I would have much rather gone out for a walk. But stubbornly, yesterday, I began to run.
I ran mostly out of habit, and because I was running out of time. But even as I changed my stride, from one block to the next, I still thought:
“I think I’d much rather be walking, right now.”
It had always been my thing: to run. In junior high, I’d run long distances. I never thought of myself as being good at it. It was just something that came easy. And it happened way before I knew about meditation or understood transcendence of the mind. To me, it simply granted the easiest excuse to be alone and not talking. Just breathing and placing down my feet. My breath would change throughout the course, and so would the stride.
Sometimes, I’d stare at the ground: The soggy fields of Russia, and the uneven asphalt of Eastern Germany. I’d study the way the surface would respond to the impact of my feet. We had no knowledge of American footwear back then, so the cloth running shoes with thin rubber soles were the only type we knew. And even as the surfaces would change — as I would change my continents — the thin-soled shoes remained my favorite choice: In the gravelly passages of Central Park, and the dusty hills of Southern California.
Other times, I would look ahead. It was best to do so on an open track. I wouldn’t strain my eyes for a strip of color marking the end of the course. Instead, I would let my vision get blurry, and I would study the blending of objects in the endlessness of what’s ahead. Things didn’t matter. People would be accidental. So, I would find the empty spaces of air ahead, and look at those. That’s why running in the fall of Russia’s coastal cities had always been the easiest.
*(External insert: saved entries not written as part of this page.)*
DFT results

According to transition-state theory on r2SCAN+rVV10, the reaction C (adatom) + Ge (top layer) → C (top layer) + Ge (adatom) (an adatom's exchange into the top layer) on adsorbate-free Ge(001)-(2×1) (cell cross-section 2.56 nm² parallel to the surface) (remark: not checked against measurements) has a log10 of the rate constant of crossing the barrier in s⁻¹ (from an intermediate, 300 °C) of 10.9, a log10 of the rate constant of crossing the barrier in s⁻¹ (from an intermediate, 400 °C) of 11.1 and a log10 of the rate constant of crossing the barrier in s⁻¹ (from an intermediate, 500 °C) of 11.4.
According to HSE06 on r2SCAN geometries, an O atom (neighbours Ga at 1.87 Å (which has 4 O), In at 2.14 Å (5 O), In at 2.20 Å (4 O); 3.39 Å from the defect) at an O vacancy holding one H (charge 0; as H on metal; the missing O was bonded to 1 In, 1 Ga and 1 Zn; nearest metals Zn at 1.7 Å, Ga at 1.9 Å, In at 2.8 Å, Ga at 3.2 Å and Zn at 3.7 Å) in amorphous InGaZnO4 of low density (4.75 g/cm³) (remark: a learned potential made the glass; it may ionize in a larger cell; this form is never the stable one in HSE06) has a net s spin on the atom (in its PAW sphere) of 0.010 electrons and a net p spin on the atom (in its PAW sphere) of 0.032 electrons.
According to r2SCAN+rVV10, the reaction HfCl4 → HfCl3* + Cl* (dissociative adsorption) on pristine α-Al2O3(0001) (cell cross-section 1.37 nm² parallel to the surface) has a length of the new Hf-O bond in the product of 1.98 Å and a length of the new Cl-Al bond in the product of 2.13 Å.
At the r2SCAN+rVV10 level, P42/nmc-phase HfO2 whose cation sites are 6.25% Al and whose anion sites are 3.12% F (zero pressure, one Hf30Al2O62F2 SQS) (remark: this method missed its lab check; the cell is held, and may deform if free; functionals disagree widely) shows a mean static permittivity (at fixed strain) of 65.1, a lowest principal static permittivity (at fixed strain) of 18.3, a middle principal static permittivity (at fixed strain) of 70.2 and a highest principal static permittivity (at fixed strain) of 106.9.
According to PBE0-D3(BJ)//ωB97X-D3(BJ), the gas-phase dissociative electron attachment e⁻ + YCl2(SMe) → YCl(SMe) + Cl⁻ (remark: not checked against measurements) has a thermochemical threshold energy at 0 K of 1.78 eV.
At the DFT-PBEsol level, ZrO2 in the tetragonal P42/nmc structure with Cd replacing 9.38% of the cations, charge-balanced by vacancies on 4.69% of the O sites (zero pressure, one Zr29Cd3O61 SQS) (remark: not checked against measurements; the tetragonal cell is distorted, and is tetragonal only on average) shows a shortest edge of the pseudocubic cell of 5.087 Å, a middle edge of the pseudocubic cell of 5.117 Å and a longest edge of the pseudocubic cell of 5.128 Å.
According to RPBE//r2SCAN+rVV10, the removal of one surface atom as SnF4(g) on hydroxylated rutile SnO2(110), with 4.7 terminal OH and 4.7 bridging OH per nm², after adsorbing 6.2 HF per nm² (simulation cell with a 1.29 nm² cross-section parallel to the surface) (remark: not checked against measurements; an upper bound; sensitive to the slab's thickness) has a removal energy (at the easiest site found, with any ligands taken from the surface) of 3.45 eV.
According to ωB97M-V/SMD//B3LYP-D4, the wet-etch step in which aqueous HF2⁻ breaks the Ge-Si bond of the SiGe cluster model GeH2(OH)-SiH3 (microsolvated by 3 additional H2O, c(etchant) = 1 mol/L, direct path without an adduct) (remark: this method missed its lab check; ωB97M-V's barriers for Ge and SiGe are far above those from measured etch rates) has a gas-phase electronic part of the Gibbs energy barrier at 25 °C of 8.7 kJ/mol, a continuum solvation part of the Gibbs energy barrier at 25 °C of 81.0 kJ/mol, a zero-point part of the Gibbs energy barrier at 25 °C of 4.1 kJ/mol, a thermal enthalpy part of the Gibbs energy barrier at 25 °C of -0.1 kJ/mol and an entropic (-TΔS) part of the Gibbs energy barrier at 25 °C of 51.2 kJ/mol.
At the binary-encounter-Bethe (BEB) theory on Hartree-Fock orbitals with an ωB97M-V threshold level, gaseous AlMe2(OtBu) (name: (tert-butoxo)dimethylaluminium) (remark: not checked against measurements) shows a peak total electron-impact ionization cross section of 20.6 Å² and an electron energy at the peak of the ionization cross section of 76 eV.
According to scalar-relativistic LDA, an isolated neutral Y–Tl atom pair (lowest electronic state found, relative to the separated-atom limit) (remark: not checked against measurements) has an interaction energy (0.35 Å apart) of 10636.7 eV, an interaction energy (0.4 Å apart) of 7330.7 eV, an interaction energy (0.45 Å apart) of 5136.7 eV, an interaction energy (0.5 Å apart) of 3662.4 eV, an interaction energy (0.6 Å apart) of 2003.2 eV and an interaction energy (0.7 Å apart) of 1175.8 eV.
At the r2SCAN-D4//ωB97X-D3(BJ) level, the post-reaction complex of the silylation Al(C2H5)3 + Si2H6 → Al(C2H5)2(SiH3) + SiH3CH2CH3 in the gas phase (S = 0) (remark: not checked against measurements) shows an enthalpy at 298 K relative to the separated reactants of -37.8 kJ/mol.
According to DLPNO-CCSD(T)/CBS//B3LYP-D4 plus ωB97M-V/SMD solvation, the aqueous oxidation of the Si-H bond of Si(SiH3)2(OH)-H (a cluster model of silicon) by H2O2 (3 further explicit waters, etchant at 1 mol/L, multistep oxidation) (remark: this method missed its lab check) has a Gibbs energy of the reactant complex relative to the separated reactants (25 °C) of 27.7 kJ/mol, a Gibbs energy of the first transition state relative to the separated reactants (Si-O forms and 3 H transfers, 25 °C) of 97.2 kJ/mol, a Gibbs energy of the intermediate relative to the separated reactants (adduct, 25 °C) of 36.2 kJ/mol, a Gibbs energy of the second transition state relative to the separated reactants (H-O forms, Si-H breaks, O-O breaks and 2 H transfers, 25 °C) of 126.4 kJ/mol and a Gibbs energy of the product complex relative to the separated reactants (25 °C) of -425.8 kJ/mol.
According to ωB97M-V//ωB97X-D3(BJ), the gas-phase dissociative ionization e⁻ + GeMe3(CH2tBu) → GeMe2(CH2tBu) + CH3⁺ + 2 e⁻ (remark: not checked against measurements) has a thermochemical threshold energy at 0 K of 13.13 eV.
At the r2SCAN+rVV10 level, the reaction Ga(CH3)2* → GaCH3* + CH3* (decomposition of an adsorbed fragment; the group's CH3 moves to a surface Si atom that is three or more bonds from its site, and its Ga atom bonds to a surface Si atom that is two bonds from its site) at the two atoms of one dimer (Si-Ga(CH3)2 and Si-CH3) on otherwise clean Si(001)-2×1 (2.36 nm² cell) (remark: a state with two lone dangling bonds may have a lower, spin-polarized form) shows a zero-point correction to the reaction energy of 0.06 eV.
According to RPBE//rev-vdW-DF2, Cu(111) with adsorbed Si(CH3)2(CHCH2) (remark: the same calculation in rev-vdW-DF2 missed its lab check) has a formation energy (against CH4(g), SiH4(g) and H2(g)) of 3.69 eV.
At the DFT-HSE06 level, a complex of a F-for-O substitution and an Al-for-Hf substitution in monoclinic HfO2 (P2_1/c) (most stable configuration of each charge state) (remark: not checked against measurements) shows a lowest principal value of the elastic dipole (positive if it expands the crystal) (charge 0) of -10.5 eV, a middle principal value of the elastic dipole (positive if it expands the crystal) (charge 0) of -5.0 eV and a highest principal value of the elastic dipole (positive if it expands the crystal) (charge 0) of 0.6 eV.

The fog already blurred my vision, and all I would feel was — the change in breath and stride.
I don’t remember being tired, as a kid; and not until the first menstrual cycles of my classmates, did I begin to overhear excuses for not running. My thin, balletic body was one of the last to be introduced to its new function that made my female contemporaries embarrassed and secretive among each other. But even when it happened to me, I kept up with my running. On bleeding days, I would wear longer sweaters and tighter underwear; but the slow, moaning ache in my lower stomach would not matter. It would change my stride a little: I would prefer to run lighter then, as if doing a chasse step across a dance floor. I’d land on my toes, as I would when leaping over strewn blankets on a lake’s bank in my grandma’s village in the Far East, while I myself dashed for the water: to join other sunbathing kids and to avoid my motha’s strict instructions to put on sunblock. (But secretly, I hoped that my silly chasse step would make her laugh and shake her head, with bangs getting into her glistening eyes.)
The days of tiredness that would seduce me out of running would happen much, much later. They would happen in the late mornings of waking after a graveyard shift at a Westchester diner. A pair of ugly nursing shoes with sole support and splatters of dried foods would be the only visual reminder of the night before. And the heavy lead-like weight of my calves would talk me out of running.
“Who’s up for a walk?” I’d holler down the hallway with three other doors.
And if the bathroom at the end of it was free, I’d forget about the lead-filled feeling in my calves and make a run for it, while pounding my heels into the carpeted floor.
Much later in my running history, I would begin to study people. It had to happen in California where exercise is fashion; and depending on one’s routine, we all belong to little clans. When running with others, it would propel me, out of competition, anger or inspiration. Sometimes, I’d follow their footsteps like a shadow of compassion: The sweaty faces of lonesome hikers in the Hollywood Hills, or the bright eyes of those rad people of San Francisco who’d made a life out of NOT giving up.
When running stubbornly, yesterday, I thought of the history of my strides; and then, began trying them on. At first, I ran tiredly, as if I was back to working my way through college, in Westchester, New York. Then, I began to push, hitting the ground with my heel (so unhealthy!) — out of anger and never wanting to give up. The chasse step would eventually take over, and the lightness of it spread up my body, up to my lungs and face.
That’s when I saw him: A headless man walking slowly ahead. At first, I thought he may have dropped something to the ground and was now retracing his steps. But as he continued slowly placing his feet onto the smooth pavement of the quiet neighborhood, I realized he was a victim of arthritis, age, and most likely incredible loss. He was hunched over so low, I could not see his head, as I ran up on him, from behind. I slowed down and began following his footsteps.
A pair of khaki shorts revealed his thin, brown legs, covered with sores and age spots. His shoes were worn out and the thick white socks were pulled halfway up his calves. I studied his stride: He dragged each foot ahead, then struggled to gain balance. Then, repeat. Stubbornly.
He would much rather have been walking, yesterday, alone and not talking. I shook off the idea of offering help (this was the time when charity would have been offensive); passed him quietly, and began to run.